Information Management and BI 3(b) Flashcards
What are “Data Warehouses” used for:
(1) BI
(2) Dashboard systems
(3) Data mining
(4) Decision Support Systems (DSS)
(5) Executive Information Systems (EIS)
(6) Online Analytical Processing (OLAP) “cubes” (data analysis, “slice and dice” approach)
What are primary purposes of a “Data Warehouses”?
- Used to clean, transform, catalog, and make avail data for strategic, analytics
- For mgmt and business professionals
What is the Extract, Transform, Load (ETL) process?
(1) Extract data from various sources outside of DW
(2) Transform data into usable form for DW (data analytics, data mining or other BI purposes)
(3) Load transformed data into DW
What is a “Data Mart”?
- Data marts are subsets of DW or BI type database but w/ purpose to assist users in analyzing data
- Purpose related to business user, esp mgrs and they become the “owner”

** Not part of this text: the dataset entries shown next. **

6.08, 28.61], [-0.86, 4.79, 28.89], [-0.41, 0.42, 28.67], [-2.88, 3.37, 29.96], [-3.07, 5.99, 29.71], [-2.04, 4.73, 30.06], [-1.77, 1.59, 29.78], [-1.42, 5.05, 31.5], [-8.44, 4.92, 32.1], [-6.87, 3.84, 7.09], [-8.24, 5.48, 7.07], [-9.08, 2.42, 8.54], [-8.83, 5.89, 8.48], [-5.39, 4.68, 8.88], [-4.99, 0.31, 8.7], [-7.24, 3.05, 9.75], [-7.69, 5.72, 9.73], [-6.6, 4.51, 9.99], [-6.36, 0.87, 10.37], [-5.91, 4.66, 11.45], [-9.04, 2.83, 11.55], [-4.59, 6.36, 12.02], [-7.72, 1.08, 12.18], [-7.27, 4.43, 13.13], [-7.06, 0.98, 13.67], [-5.93, 2.18, 13.78], [-6.41, 6.54, 13.93], [-8.69, 3.96, 14.66], [-8.2, 1.32, 14.81], [-4.78, 2.52, 14.93], [-5.0, 6.07, 15.46], [-5.48, 2.43, 16.39], [-6.92, 4.16, 16.5], [-6.73, 0.66, 17.07], [-8.17, 5.93, 17.17], [-8.66, 2.57, 18.1], [-8.87, 6.01, 18.64], [-5.45, 4.82, 18.76], [-4.97, 0.46, 18.91], [-7.24, 3.04, 19.63], [-7.73, 5.68, 19.78], [-6.6, 4.48, 19.9], [-6.38, 0.93, 20.44], [-5.9, 4.57, 21.37], [-9.0, 2.84, 21.47], [-4.65, 6.33, 22.05], [-7.75, 1.07, 22.15], [-7.27, 4.43, 23.08], [-7.06, 0.98, 23.62], [-5.93, 2.18, 23.74], [-6.41, 6.54, 23.89], [-8.69, 3.96, 24.61], [-8.2, 1.32, 24.76], [-4.78, 2.52, 24.88], [-5.0, 6.07, 25.42], [-5.45, 2.43, 26.35], [-6.84, 4.13, 26.53], [-6.77, 0.63, 27.03], [-8.2, 5.76, 27.09], [-8.64, 2.63, 28.08], [-8.86, 5.98, 28.56], [-5.33, 4.84, 28.95], [-5.03, 0.5, 28.72], [-7.29, 3.2, 29.67], [-7.65, 5.84, 29.66], [-6.59, 4.6, 29.99], [-6.82, 1.08, 30.1], [-6.18, 4.83, 31.53], [-4.12, 5.62, 31.83], [-8.39, 4.96, 53.41], [-5.16, 4.97, 52.91], [-2.49, 4.95, 52.9], [-6.0, 1.48, 51.38], [-1.67, 1.48, 51.39], [-8.38, 4.97, 51.54], [-3.83, 4.97, 51.6], [-3.84, 3.02, 51.55], [-3.82, 6.9, 51.56], [-0.59, 3.57, 51.5], [-7.07, 6.38, 51.53], [-0.59, 6.37, 51.51], [-7.07, 3.57, 51.51], [-2.53, 4.96, 50.18], [-5.14, 4.97, 50.19], [-8.37, 1.46, 49.77], [-8.38, 4.99, 49.62], [-5.15, 1.45, 49.22], [-2.51, 1.45, 49.22], [-6.03, 4.97, 47.97], [-1.62, 4.97, 47.96], [-8.38, 1.47, 47.85], [-3.83, 1.46, 47.84], [-3.83, 6.55, 47.86], [-3.83, 3.37, 47.88], [-0.61, 0.11, 47.85], [-7.04, 2.83, 47.87], [-0.61, 2.82, 47.87], [-7.05, 0.1, 47.85], [-2.51, 1.48, 46.49], [-5.15, 1.47, 46.49], [-8.38, 4.97, 46.23], [-8.38, 1.47, 45.94], [-5.15, 4.95, 45.69], [-2.51, 4.97, 45.69], [-6.08, 1.47, 44.31], [-1.57, 1.48, 44.31], [-8.38, 4.97, 44.31], [-3.83, 4.97, 44.31], [-3.87, 3.06, 44.31], [-3.79, 6.88, 44.32], [-0.63, 3.62, 44.31], [-7.03, 6.32, 44.32], [-0.6, 6.33, 44.31], [-7.07, 3.6, 44.31], [-2.51, 4.98, 42.94], [-5.15, 4.96, 42.94], [-8.38, 1.47, 42.68], [-8.38, 4.97, 42.4], [-5.15, 1.46, 42.14], [-2.51, 1.47, 42.14], [-6.08, 4.97, 40.77], [-1.57, 4.97, 40.77], [-8.38, 1.47, 40.77], [-3.83, 1.47, 40.77], [-3.87, 6.56, 40.76], [-3.79, 3.38, 40.77], [-0.63, 0.12, 40.76], [-7.03, 2.82, 40.77], [-0.6, 2.84, 40.77], [-7.07, 0.1, 40.77], [-2.51, 1.48, 39.39], [-5.15, 1.47, 39.4], [-8.38, 4.97, 39.14], [-8.38, 1.47, 38.85], [-5.15, 4.95, 38.59], [-2.51, 4.97, 38.59], [-6.04, 1.35, 37.2], [-1.56, 1.34, 37.18], [-8.37, 4.84, 37.24], [-3.83, 4.85, 37.24], [-3.8, 2.96, 37.36], [-3.86, 6.76, 37.08], [-0.64, 3.53, 37.29], [-7.06, 6.23, 37.1], [-0.59, 6.22, 37.11], [-7.03, 3.5, 37.39], [-2.55, 4.78, 35.81], [-5.17, 4.69, 35.88], [-8.3, 1.69, 35.63], [-8.3, 4.66, 35.33], [-5.45, 1.9, 34.89], [-2.81, 1.76, 35.09], [-6.19, 4.68, 33.81], [-1.97, 4.96, 33.6], [-8.61, 1.29, 33.79], [-4.04, 1.48, 33.68], [-4.16, 6.63, 34.18], [-3.94, 3.33, 33.23], [-0.83, 0.03, 34.35], [-7.37, 2.59, 33.16], [-0.8, 2.68, 33.65], [-7.24, 6.97, 33.92], [-2.67, 1.03, 32.44], [-5.27, 1.14, 32.27], [-8.86, 0.75, 31.98]], "relaxed_positions_A": [[-2.32, 3.84, 7.09], [-3.69, 5.48, 7.07], [-4.53, 2.42, 8.54], [-4.27, 5.89, 8.48], [-0.84, 4.68, 8.88], [-0.44, 0.31, 8.7], [-2.69, 3.05, 9.75], [-3.14, 5.72, 9.73], [-2.05, 4.51, 9.99], [-1.81, 0.87, 10.37], [-1.36, 4.66, 11.45], [-4.49, 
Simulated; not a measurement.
{"formula": "PbZrO3", "space_group": "Amm2", "property": "barrier to an ion's migration", "of": {"ion": "O", "charge": -2, "mechanism": "vacancy", "path": "the easiest"}, "method": {"name": "HSE06 in a supercell, on paths from nudged elastic bands in the learned potential PET-MAD", "program": "The DFT code, with UPET 0.3.1 and ASE 3.30 for the paths", "known_error": "In our tests on 21 barriers of charged defects in insulators, nearly all of them vacancies, HSE06 missed the measured one by 0.16 eV on average and was too low in 17, where r²SCAN missed by 0.13 eV."}, "notes": ["The barrier is the least energy, above the lowest form of one isolated vacancy, at which the hops that were found join into an endless path. The energy to make the vacancy, its binding to other defects, and zero-point motion are left out.", "The supercell has 80 atoms and repeats every 11.8 Å, with the crystal's lattice held. The vacancy is made by removing O²⁻, against a uniform background charge, so no polaron goes with it. The lattice is r²SCAN's, and HSE06's own could give another barrier. The potential has no notion of charge, so its own energies may be those of another charge.", "The potential's own figures and the size corrections come from structures that the learned potential PET-MAD relaxed and DFT didn't. The potential was trained on r²SCAN, and has no notion of charge.", "Each energy has its own size correction, for the strain between the defect and its periodic copies, which the potential finds in a cell of 320 atoms. By a sum over point charges, the charge's interaction with its copies makes the barrier too high by about 0.4 eV divided by the static permittivity, which wasn't calculated.", "HSE06 samples the supercell's whole zone with one special k-point.", "An element's sites are numbered in the order in which the structure lists them.", "The search follows a limited number of forms and hops, and can miss a lower path.", "Fixed settings of the search for hops, unless a run says otherwise: BFGS relaxes the defect's forms to 0.015 eV/Å or for 150 steps, whichever comes first. Each hop is first relaxed halfway along, in up to 5 of the roomiest ways past the atoms in between. Only hops that may bear on a barrier, and a few more, get a band, by one of those ways. Another way gets one only if its middle lies below that band's top, so a lower way can be missed. A band starts with 5 to 9 images between its ends, and has springs of 1 eV/Å² and the improved tangent. FIRE moves it to 0.3 eV/Å or for 25 steps, and then, with its top image climbing and looser limits for the others, to 0.04 eV/Å or for 80 steps. A band that passes a resting place is split there. A top image that hasn't settled is then moved on its own, by BFGS. A hop is given up if its ends relax to other places, if over 0.12 eV/Å is left on its top image, or if an atom jumps over 2.2 Å between images. In a larger cell BFGS relaxes each form and saddle to 0.01 eV/Å or for 110 steps, with a saddle kept from moving along its band. Any band still running 120 minutes into the search is stopped, and so is any relaxation at 180 minutes.", "Fixed settings of DFT's correction of a hop: it takes up to 10 quasi-Newton steps, which start from the potential's force constants and move no atom over 0.2 Å. They end once the next is predicted to change the energy by under 0.02 eV, or 0.06 after the last that is allowed, and that change is added. A saddle whose first forces reach 0.15 eV/Å (rms) is also tested by a step off it, if any step is left. HSE06 takes its own such steps after the semilocal functional's, from that one's geometry and force constants wherever it has settled the cell.", "The values leave out spin–orbit coupling.", "The remaining notes are on the crystal's structure and ground state.", "A real form can lie above another if it is made at high pressure or temperature. DFT can also misrank two forms, as r²SCAN puts rutile above anatase, and hcp Co above bcc.", "The gap in r²SCAN is typically 20 to 30% too narrow, by our tests.", "With spin–orbit coupling a gap in r²SCAN is usually too narrow, so it needn't be nearer the real one than the gap without."], "caution": "Some of these results are doubtful; see the notes after them.", "structure": {"cell": {"a": 4.134, "b": 5.894, "c": 6.024}, "sites": [["Pb", "2a", 0, 0, 0], ["Zr", "2b", 0.5, 0, 0.4408], ["O", "2a", 0, 0, 0.389], ["O", "4e", 0.5, 0.2342, 0.1516]], "relaxed_in": "r²SCAN", "starting_structure": "a calculated one from the Materials Project"}, "values": {"barrier_eV": 0.49, "path_crosses_the_crystal": "along c", "hops_calculated_in_DFT": [{"between": "O2 and O2", "length_Å": 3.02, "direction": "in the bc plane", "saddle_above_the_lowest_form_eV": 0.49}], "energy_above_the_lowest_form_eV": {"O2": 0.0, "O1": 0.27}, "neighbours_of_the_moving_ion": {"at_the_limiting_saddle": "1 Zr at 2.03 Å and 2 Pb at 2.23 to 2.31 Å", "nearest_other_atom_there": "O at 2.68 Å", "nearest_Zr_there_had_they_not_moved": "1.81 Å", "nearest_Zr_when_it_is_on_its_lattice_site": "2 at 2.02 to 2.22 Å"}, "size_correction_in_the_barrier_eV": 0.03, "by_the_learned_potential_alone": {"barrier_eV": 0.62, "energies_along_the_limiting_hop_without_size_correction_eV": [0.05, 0.12, 0.41, 0.59, 0.3, 0.17, 0.01], "limiting_hop_bows_by_Å": 0.4}}, "ground_state": {"method": "r²SCAN", "program": "dft", "energy_above_hull_meV_per_atom": 41, "magnetic_order": "none"}, "notes_on_the_results": {"notes": ["In PET-MAD the perfect supercell is slightly unstable: relaxed from small random shifts, its atoms end up to 0.28 Å from their sites, and its energy falls by 5.6 meV per atom, or 0.45 eV in all. The hops are those of the distorted supercell, with one of each kind standing for the rest, though sites that should be alike differ by 0.05 eV.", "As the potential relaxes it, without DFT, the vacancy is lowest at O2. It is 0.23 eV higher at O1.", "For comparison, r²SCAN by the DFT code puts the limiting saddle 0.50 eV above the same form of the vacancy, with the same correction for the cell's size, where HSE06 has 0.49.", "On the vacancy as r²SCAN had relaxed it, HSE06 found forces of 0.08 eV/Å (rms), and took 1 step, which moved atoms by up to 0.05 Å. On the saddle as r²SCAN had relaxed it, HSE06 found forces of 0.09 eV/Å (rms), and took 1 step, which moved atoms by up to 0.07 Å.", "Of 10 candidate hops, the potential has a finished band for 3. With no correction for the cell's size, it has the limiting hop's top at 0.59 eV. The lowest hops that this calculation left to the potential are one from O2 to O2, of 2.76 Å along b, with its top at 0.97 eV; one from O1 to O1, of 4.13 Å along a, at 4.63 eV by a path that bows 2.4 Å. Those with no finished band include one from O2 to O2, of 3.13 Å along b, whose roughly relaxed middle lies at 0.56 eV.", "HSE06's barrier was sought only for the easiest path. In the semilocal functional, the easiest path takes 0.50 eV, and joining hops into one network in all three directions takes 0.52 eV without a size correction, by a calculation that rests partly on structures which only the potential PET-OMat relaxed.", "In the supercell the potential has 0.59 eV for the saddle that limits its own easiest path, and on the same structures, with no atom moved, a second potential, PET-OMat, has 0.51 eV.", "The remaining notes are on the crystal's structure and ground state.", "Another structure of this formula, a measured one (COD 2003071) in space group Pbam, lies 8 meV per atom below the crystal."]}, "run_times": {"this_property": ["HSE06 single point, 7 runs: from 4 s (5 atoms, 36 k-points) to 1.8 min (79 atoms, 1 k-point, charged cell) on 16 vCPUs, summing to 7.2 min.", "r²SCAN single point, 7 runs: from 4 s (5 atoms, 36 k-points) to 37 s (79 atoms, 1 k-point, charged cell) on 4 vCPUs, summing to 2.7 min.", "The learned potential PET-MAD, relaxations and nudged elastic bands for a vacancy's hops, then single points of the smaller cell in PET-OMat (79 atoms, at least 3 paths, minima and saddles relaxed again with 319 atoms): 23 min on 16 vCPUs (Intel Xeon).", "The learned potential PET-MAD, finite-difference Hessian to precondition DFT's steps, 3 runs (79 atoms): 69 to 73 s each on 4 vCPUs (AMD EPYC), summing to 3.5 min.", "Together these used 8.4 vCPU-hours."]}}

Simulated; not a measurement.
{"formula": "Ca2Hf7O16", "space_group": "R-3", "property": "spin–orbit splittings at the band edges", "method": {"name": "r²SCAN with spin–orbit coupling", "program": "dft", "known_error": "In our tests on 11 semiconductors with no atom heavier than tellurium, r²SCAN's split-off energies were typically 5% under the measured ones (in Carrier and Wei, arXiv:cond-mat/0403409), while its gaps are usually too narrow, and its spin splittings have had only one test against measurement (Sakano et al., arXiv:1205.3005)."}, "notes": ["The bands, and so the gap, were made self-consistent with spin–orbit coupling, with no atom moved.", "The crystal has an inversion, which with time reversal keeps every level twofold, so no band's spins are split.", "Coordinates of k are in the reciprocal axes of the conventional cell.", "The remaining notes are on the crystal's structure and ground state.", "The gap in r²SCAN is typically 20 to 30% too narrow, by our tests."], "values": {"r²SCAN_gap_without_the_coupling_eV": 4.91, "r²SCAN_gap_with_the_coupling_eV": 4.9, "valence_top_at": "zone-boundary point k = (0, 0, 1.5)", "conduction_bottom_at": "near k = (0.57, −0.36, 1.09)", "valence_spin_splitting_meV": 0, "valence_spin_splitting_coefficient_α_eV_Å": 0, "conduction_spin_splitting_meV": 0, "conduction_spin_splitting_coefficient_α_eV_Å": 0}, "structure": {"cell": {"a": 6.327, "c": 26.355}, "sites": [["Ca", "6c", 0, 0, 0.3333], ["Hf", "3a", 0, 0, 0], ["Hf", "18f", 0.0016, 0.3725, 0.8859], ["O", "6c", 0, 0, 0.238], ["O", "6c", 0, 0, 0.4263], ["O", "18f", 0.0077, 0.2882, 0.9596], ["O", "18f", 0.0135, 0.2877, 0.1361]], "relaxed_in": "r²SCAN", "starting_structure": "a calculated one from the Materials Project"}, "ground_state": {"method": "r²SCAN", "program": "dft", "energy_above_hull_meV_per_atom": 3, "magnetic_order": "none"}, "notes_on_the_results": {"notes": ["Without the coupling, neither edge is a threefold level that lies clear of the other bands, so no split-off energy is given."]}, "run_times": {"this_property": ["r²SCAN+SOC single point with band energies (25 atoms, 32 k-points, with a search for the band edges): 7.7 min on 16 vCPUs (AMD EPYC)."]}}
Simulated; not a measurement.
{"formula": "Tl2Ba4Cu2HgO10", "space_group": "I4/mmm", "property": "a calculation that gave no result", "of": {"calculation": "magnetocrystalline anisotropy", "settings": {"functional": "r2SCAN", "self-consistent": false}}, "method": {"name": "magnetocrystalline anisotropy, for the crystal as relaxed in r²SCAN+U (U = 3 eV on Cu)", "program": "dft"}, "notes": ["The remaining notes are on the crystal's structure and ground state.", "In our tests on ten oxides and oxychlorides of divalent Cu, the gap in r²SCAN with a U missed measured ones by 0.4 eV on average, and was from 1.0 too narrow to 0.4 too wide.", "r²SCAN+U can choose the wrong magnetic order, or give one to a crystal that really has none.", "Where Cu is beyond divalent, the gap and the moments can be false: r²SCAN with a U gave both to LaCuO₃, whose films are paramagnetic metals (Wang et al., arXiv:2504.07369, 2025)."], "structure": {"cell": {"a": 3.888, "c": 42.727}, "sites": [["Tl", "4e", 0, 0, 0.2237], ["Ba", "4e", 0, 0, 0.3433], ["Ba", "4e", 0, 0, 0.4315], ["Cu", "4e", 0, 0, 0.1126], ["Hg", "2a", 0, 0, 0], ["O", "4e", 0, 0, 0.0462], ["O", "4e", 0, 0, 0.1773], ["O", "4e", 0, 0, 0.2712], ["O", "8g", 0, 0.5, 0.1125]], "relaxed_in": "r²SCAN+U (U = 3 eV on Cu)", "starting_structure": "a calculated one from the Materials Project"}, "ground_state": {"method": "r²SCAN+U", "program": "dft", "energy_above_hull_meV_per_atom": 1, "magnetic_order": "antiferromagnetic"}, "notes_on_the_results": {"notes": ["The anisotropy is not settled, since the spins' response to spin–orbit coupling could not be solved in second variation. Self-consistent runs, which don't need that response, weren't made."]}, "run_times": {"this_calculation": ["r²SCAN single point with force-theorem magnetic anisotropy, stopped by an error (38 atoms, 30 k-points, spin-polarised): 2.9 min on 16 vCPUs (AMD EPYC).", "r²SCAN single point (38 atoms, 30 k-points, spin-polarised): 72 s on 16 vCPUs (AMD EPYC).", "pymatgen, Ewald sums of magnetic dipoles: 1 s on 4 vCPUs (Intel Xeon).", "Together these used 66 vCPU-minutes."]}}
against internal photoemission from one group on 12 channels and photoemission from seven groups on silicon. Between channels, a change in the insulator's conduction edge over the channel's valence edge was 0.68 eV off (root mean square), where 0.5 was allowed and predicting no change gives 0.70. A change of insulator was 0.69 eV off for electrons, against 0.64, and 0.87 for holes, against 0.92. Without silica, both were about twice as far off as predicting no change. Against internal photoemission, the conduction edges of insulators other than silica lay 0.5 eV too low on silicon, on average, and 0.5 eV too high on germanium. Barriers for holes were 0.7 eV too high on average, and Al₂O₃'s and HfO₂'s on silicon 0.9 to 2.3 eV too high. Nine of the alloy channels weren't compared, SiGe among them. The channel's gap, which the barrier for electrons subtracts, is unchecked, as are the density, the permittivity and the bonds.", "properties": {}}, "caveats": ["The potential feels no long-range field, and it sets where the ions near the interface end up, and so the interface's dipole. Melting eight pairs again in r²SCAN moved their mean barriers by up to 0.7 eV, and the standard errors leave that out.", "A stack has a gap if r²SCAN gives it over 0.3 eV at its one k-point. The others are averaged in, and the mean is unsound if they are the majority.", "By our own rule, a cell is partly crystallised if its cations' strongest Bragg peak is over half a perfect crystal's. Glassy ones have 0.15 to 0.4 of it, and some lie between.", "The hybrid's gaps of these glasses can miss those of real films by about 2 eV either way. Silica's is 9.9 eV against a measured 8.9 (Afanas'ev and Stesmans, 2000)."], "against_photoemission": "This very pair wasn't compared. In the check's HfO₂ on Si, the insulator's conduction edge over the channel's valence edge is 0.65 eV below the median of 3 series of measurements (whose values span 0.1 eV), and the barrier for holes is 1.12 eV above the median of 6 series of measurements (whose values span 0.6 eV). In the check's Hf₀.₇Si₀.₃O₂ on Si, the insulator's conduction edge over the channel's valence edge is 0.37 eV below the median of 2 series of measurements (whose values span 0.5 eV), and the barrier for holes is 1.20 eV above the median of 2 series of measurements (whose values span 0.6 eV). In the check's Hf₀.₉Si₀.₁O₂ on Si, the insulator's conduction edge over the channel's valence edge is 0.25 eV below one group's measured value, and the barrier for holes is 0.63 eV above one group's measured value. This design may miss by another amount.", "this_stack": {"electron_barrier_ev": 1.437, "hole_barrier_ev": 3.616, "r2scan_gap_at_one_k_point_ev": 1.088}, "mean_of_all_stacks": {"electron_barrier_ev": 1.527, "hole_barrier_ev": 3.525, "percent_with_a_gap": 70.0}, "partly_crystallised": false, "strongest_bragg_peak_of_the_cations": 0.251, "mean_atom_of_the_channel_faces": {"bonds_to_insulator_anions": 2.0, "bonds_to_insulator_cations": 0.0, "bonds_along_the_face": 0.0, "share_with_under_four_bonds": 0.0}, "largest_force_left_ev_angstrom": 0.103, "quench_ps": 13.8, "structure_from_learned_potential": {"lattice_angstrom": [[10.99, 0.0, 0.0], [0.0, 10.99, 0.0], [0.0, 0.0, 30.648]], "sites_fractional": [["Si", 0.9684, 0.9821, 0.4455], ["Si", 0.2762, 0.2641, 0.4542], ["Si", 0.9519, 0.4625, 0.4551], ["Si", 0.2438, 0.7817, 0.4559], ["Si", 0.5523, 0.0488, 0.4585], ["Si", 0.7485, 0.2574, 0.4419], ["Si", 0.4701, 0.4822, 0.4507], ["Si", 0.7663, 0.7783, 0.4494], ["Ge", 0.1184, 0.3701, 0.4117], ["Si", 0.3879, 0.1274, 0.4098], ["Ge", 0.1149, 0.8733, 0.4032], ["Si", 0.3727, 0.6429, 0.4105], ["Ge", 0.6125, 0.3811, 0.4028], ["Si", 0.8751, 0.1298, 0.401], ["Ge", 0.6234, 0.8877, 0.4071], ["Si", 0.8712, 0.623, 0.4083], ["Si", 0.0044, 0.2519, 0.3592], ["Ge", 0.2543, 0.0029, 0.3618], ["Si", 0.9956, 0.7423, 0.3593], ["Ge", 0.2478, 0.5066, 0.3636], ["Si", 0.4965, 0.2477, 0.3587], ["Ge", 0.75, 0.0018, 0.3575], ["Si", 0.5, 0.7538, 0.3616], ["Ge", 0.7485, 0.5039, 0.3594], ["Si", 0.1236, 0.1264, 0.3138], ["Si", 0.3764, 0.3736, 0.3138], ["Si", 0.1236, 0.6264, 0.3138], ["Si", 0.3764, 0.8736, 0.3138], ["Si", 0.6236, 0.1264, 0.3138], ["Si", 0.8764, 0.3736, 0.3138], ["Si", 0.6236, 0.6264, 0.3138], ["Si", 0.8764, 0.8736, 0.3138], ["Si", 0.9986, 0.0014, 0.2699], ["Si", 0.2514, 0.2486, 0.2699], ["Si", 0.9986, 0.5014, 0.2699], ["Si", 0.2514, 0.7486, 0.2699], ["Si", 0.4986, 0.0014, 0.2699], ["Si", 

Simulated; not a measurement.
{"formula": "W3BC", "space_group": "Cmcm", "property": "electric field gradients and quadrupole couplings", "method": {"name": "r²SCAN", "program": "dft", "known_error": "In our tests on 74 crystals, 83 quadrupole couplings of various elements lay typically 10% from the measured ones, and within 25% four times in five, though small ones can be far off."}, "notes": ["The gradients are for atoms at rest. Vzz is the tensor's principal value of largest size. A coupling is the size of eQVzz/h, for the isotope's tabulated quadrupole moment Q (Stone, IAEA, INDC(NDS)-0833, 2021). A site's number counts its element's sites in the structure's order.", "Spin–orbit coupling is left out, which can move the gradients at and beside W. In our tests it moved some heavy elements' by next to nothing, and Bi's in Bi₂Se₃ by over half.", "We haven't compared a gradient at W1 and W2 with measurement, so the known error doesn't cover it."], "caution": "Some of these results are doubtful; see the notes after them.", "structure": {"cell": {"a": 3.09, "b": 9.972, "c": 7.555}, "sites": [["W", "4c", 0, 0.0893, 0.25], ["W", "8f", 0, 0.357, 0.0651], ["B", "4c", 0, 0.7469, 0.25], ["C", "4a", 0, 0, 0]], "relaxed_in": "r²SCAN", "starting_structure": "a calculated one from the Open Quantum Materials Database"}, "values": {"sites": {"W1": {"Vzz_1e21_V_per_m2": -17.0, "asymmetry": 0.59}, "W2": {"Vzz_1e21_V_per_m2": 3.58, "asymmetry": 0.31}, "B": {"Vzz_1e21_V_per_m2": 0.57, "asymmetry": 0.76, "Vzz_axis": "along c", "isotope": "11B", "quadrupole_coupling_size_MHz": 0.562, "highest_NQR_line_MHz": 0.307}, "C": {"Vzz_1e21_V_per_m2": -0.96, "asymmetry": 0.4}}}, "ground_state": {"method": "r²SCAN", "program": "dft", "energy_above_hull_meV_per_atom": 83, "magnetic_order": "none"}, "notes_on_the_results": {"notes": ["By Löwdin's projections, B's p orbital along the axis of Vzz holds 0.91 electrons, and the two across it 0.94 each on average. These counts move charge from anions to cations, so they compare only between sites with like neighbours, and to about 0.03 electron. In our tests an imbalance of under 0.2 electron followed the gradient poorly.", "At W1, W2 and C, a coarser mesh of k-points may change the gradient by up to a quarter, or by 0.04 × 10²¹ V/m² where it is small."]}, "run_times": {"this_property": ["r²SCAN single point with electric field gradients, 2 runs (10 atoms): 19 s (1,800 k-points) and 28 s (3,456 k-points) on 16 vCPUs (Intel Xeon).", "r²SCAN single point (10 atoms, 800 k-points): 40 s on 4 vCPUs (Intel Xeon).", "Together these used 15 vCPU-minutes."]}}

What are “Data Marts” created for?
- Easy access to frequently needed data
- Collective view of a grp of users
- To improve end-user response time
- To offload DW data to separate computer for greater efficiency
- Security (separate authorized data subset)
- Expediency
- Politics
What are 4 steps to “Data Preparation”?
CCTR
(1) Data Consolidation
- ID sources of data
(2) Data Cleaning
- Scrub for missing values, outliers and inconsistencies
(3) Data Transformation
- Takes clean data and transforms to usable form for data mining or BI
(4) Data Reduction
- Reduce volume of data loaded into DW
What are 3 steps to “Data Consolidation”?
CSI
(1) Collect and map data
- Based on thorough
understanding of data structure and flows
(2) Select needed records and variables from various sources
(3) Integrate data into target db
What are 3 steps to “Data Cleaning”?
(1) Impute Missing Values
- If values are missing, must determine if ignore or enter imputed value
(2) Reduce Noise in Data
- Correct outliers and errors
(3) Eliminate Inconsistencies
What are 3 steps to “Data Transformation”?
(1) Normalize Data
- All variables (columns, fields) treated equally by data analyses
(2) Discretize / Aggregate Data
- Convert numbers to categories (high, medium, low)
(3) Construct New Attributes
What are 3 steps to “Data Reduction”?
(1) Reduce Number of Variables
(2) Reduce Number of Records
- Too many records decrease speed of using DW
(3) Balance Skewed Data
- Stratified over random sampling